On my way into work, I met three small friends, off to the local library to join in the Summer Reading Challenge.  Their unabated enthusiasm was joyful.  We stood chatting about their new discovery, Lyra, heroine of Philip Pulman’s “Dark Materials” trilogy.  Each had a different observation, or prediction, to make about where the story was going.  It was lovely.

Their enthusiasm is why I am so supportive of the Summer Reading Challenge, a scheme based in our libraries, that encourages children aged 4 to 11 to read six library books during the long summer holiday.  I did this as a child and it fuelled my love for reading that I still cherish today.  Without that thirst for books, and the huge enjoyment I derive from reading, I know my own education would have suffered.

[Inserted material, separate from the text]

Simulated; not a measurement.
{"formula": "Sc2MgRuC", "space_group": "P4/mmm", "property": "Mössbauer parameters", "of": {"nucleus": "99Ru"}, "method": {"name": "r²SCAN", "program": "dft", "known_error": "In our tests its isomer shifts missed 11 measured ones by 0.06 mm/s on average, of a range of 1.9."}, "notes": ["The parameters are for atoms at rest. Velocities are for the γ ray of 89.4 keV. The coupling is eQVzz, for the excited level's tabulated quadrupole moment Q of +231 mb (Stone, IAEA, INDC(NDS)-0833, 2021).", "The isomer shift is against Ru metal, from the density at the nucleus by a straight line that is fitted to the measured shifts of 11 sites. Four of those are complex ions, which we calculated in salts of our own choice. We haven't compared this nucleus's calculated couplings with measured ones."], "values": {"sites": {"Ru": {"isomer_shift_mm_per_s": -0.03, "quadrupole_coupling_mm_per_s": -1.49, "Vzz_1e21_V_per_m2": -19.2, "asymmetry": 0, "Vzz_axis": "along c (towards a neighbouring C)"}}}, "structure": {"cell": {"a": 4.621, "c": 3.913}, "sites": [["Sc", "2e", 0, 0.5, 0.5], ["Mg", "1a", 0, 0, 0], ["Ru", "1c", 0.5, 0.5, 0], ["C", "1d", 0.5, 0.5, 0.5]], "relaxed_in": "r²SCAN", "starting_structure": "a calculated one from the Alexandria database"}, "ground_state": {"method": "r²SCAN", "program": "dft", "energy_above_hull_meV_per_atom": 37, "magnetic_order": "none"}, "notes_on_the_results": {"notes": ["By Löwdin's projections, Ru's d orbitals hold 7.29 electrons, and dxy + dx²−y² − (dxz + dyz)/2 − dz² is +0.59, with z along the axis of Vzz. These counts move charge from anions to cations, so they compare only between sites with like neighbours, and to about 0.03 electron. A positive imbalance makes Vzz more positive, but uneven p orbitals, which aren't counted, often outweigh it."]}, "run_times": {"this_property": ["r²SCAN single point with electric field gradients, 2 runs (5 atoms): 16 s (2,156 k-points) and 24 s (4,536 k-points) on 4 vCPUs (AMD EPYC).", "r²SCAN single point (5 atoms, 1,024 k-points): 11 s on 4 vCPUs (AMD EPYC).", "Together these used 3.4 vCPU-minutes."]}}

One-in-six of the UK’s working age adults finds reading difficult and may never pick up a book.  That is such a pity.  Too many of us don’t, or can’t, read regularly.  For me, reading fact and fiction imparts a richer understanding of the world around me, of other people’s lives, our history and other cultures.  Reading, usually a novel, is often the impetus to make changes in my life, or relationships.

For my holiday reading, I’ve packed the third of Abir Mukherjee’s historical crime series, based in 1920s India, “Smoke and Ashes.”  They whetted my appetite to know more, so the non-fiction “Highness:  Maharajahs of India,” went in, too.  “This Orient Isle:  Elizabethan England and the Islamic World,” recommended by some young women from Plashet school, is also in there and Kamila Shamsie’s “Home Fire” the chosen book for the first ever Labour Women MPs’ book club in September.

I’m still a huge crime fiction fan, so alongside Mukherjee’s trilogy, I recommend Antony Horowitz’s “The Word is Murder;” the “Ruth Galloway” series, by Elly Griffiths; the “Frida Klein” series, by Nicci French; either of Anna Mazzola’s two novels and a new Icelandic find, Yrsa Sigurdardottir.

Whatever you choose to read, or not to read, I hope you have a thoroughly enjoyable summer.